### PROBLEM DESCRIPTION
Please answer these questions from the passage on Google's walking directions, marking your answers (a), (b) and (c).
(a) How long was the walk that Google Maps had outlined in Salisbury?
(b) Which promenade did Google ignore in Portsmouth?
(c) How old was the child crossing roads with the family?

### EXERCISE PASSAGE
= Beginning of Section =
Since we were just travelling in England, I asked for walking directions from the Old Mill Hotel (built in about 1500, where we stayed for a night in Salisbury) to the Salisbury Cathedral. When we were there, Google Maps had outlined a 1.4 mile walk that seemed somewhat excessive, and indeed, the nice people at the hotel pointed us to the Town Path, a pleasant little walkway across the water meadows that connects to the rest of the city. Alas, even Google's new walking directions knew nothing of the Town Path, and suggested a much longer route along city streets. Compare the red actual walking route to Google's suggested route in the screenshot.


Similarly, when I asked Google Maps for directions from the hotel we stayed at in Portsmouth to the Portsmouth Historic Dockyards where we saw HMS Victory, HMS Warrior, and the Mary Rose, Google stuck to roads, ignoring Portsmouth's Millennium Promenade, which provides a far more enjoyable stroll along the shore.

Google is aware that there are many pedestrian walkways that they don't know about, and they're working on ways of collecting new data about them and soliciting feedback from those with their feet on the ground about the best routes. Of course, I hope that Google acknowledges that the "best" route isn't always the most efficient; walking along the Millennium Promenade in Portsmouth very well may not have been the fastest way to our destination, but it was well worth an extra 5 or 10 minutes for the ocean views, and to avoid car fumes, intersections, and worrying about whether our 9-year-old was paying sufficient attention to which direction the cars would be coming whenever we crossed a road.
= End of Section =
### MATERIAL PROVIDED
= Beginning of Section =
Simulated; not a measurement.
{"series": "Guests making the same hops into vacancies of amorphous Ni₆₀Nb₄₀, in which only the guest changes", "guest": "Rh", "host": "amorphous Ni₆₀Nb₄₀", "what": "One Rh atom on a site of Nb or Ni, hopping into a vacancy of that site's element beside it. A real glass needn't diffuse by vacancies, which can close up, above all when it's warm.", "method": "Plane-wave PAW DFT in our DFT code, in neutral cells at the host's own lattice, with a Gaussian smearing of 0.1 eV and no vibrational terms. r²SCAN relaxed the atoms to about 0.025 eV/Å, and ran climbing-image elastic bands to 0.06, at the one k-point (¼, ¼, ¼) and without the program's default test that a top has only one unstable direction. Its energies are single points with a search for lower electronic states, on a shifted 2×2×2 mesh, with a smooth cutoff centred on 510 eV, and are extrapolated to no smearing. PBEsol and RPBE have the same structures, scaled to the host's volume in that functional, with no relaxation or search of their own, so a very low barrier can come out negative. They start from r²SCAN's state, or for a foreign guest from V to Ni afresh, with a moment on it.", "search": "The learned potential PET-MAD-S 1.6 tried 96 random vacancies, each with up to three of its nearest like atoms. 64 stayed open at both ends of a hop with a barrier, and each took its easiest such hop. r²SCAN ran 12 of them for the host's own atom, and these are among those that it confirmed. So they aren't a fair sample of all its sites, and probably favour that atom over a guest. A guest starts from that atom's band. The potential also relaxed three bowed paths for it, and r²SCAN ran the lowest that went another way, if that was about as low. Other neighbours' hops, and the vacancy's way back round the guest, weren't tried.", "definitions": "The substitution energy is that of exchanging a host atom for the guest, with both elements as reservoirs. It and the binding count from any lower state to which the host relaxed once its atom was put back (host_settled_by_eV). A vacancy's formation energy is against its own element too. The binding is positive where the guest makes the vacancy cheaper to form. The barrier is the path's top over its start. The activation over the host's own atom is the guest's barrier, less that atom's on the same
= End of Section =
### RESPONSE TO THE TASK
(a) 1.4 miles
(b) The Millennium Promenade
(c) 9 years old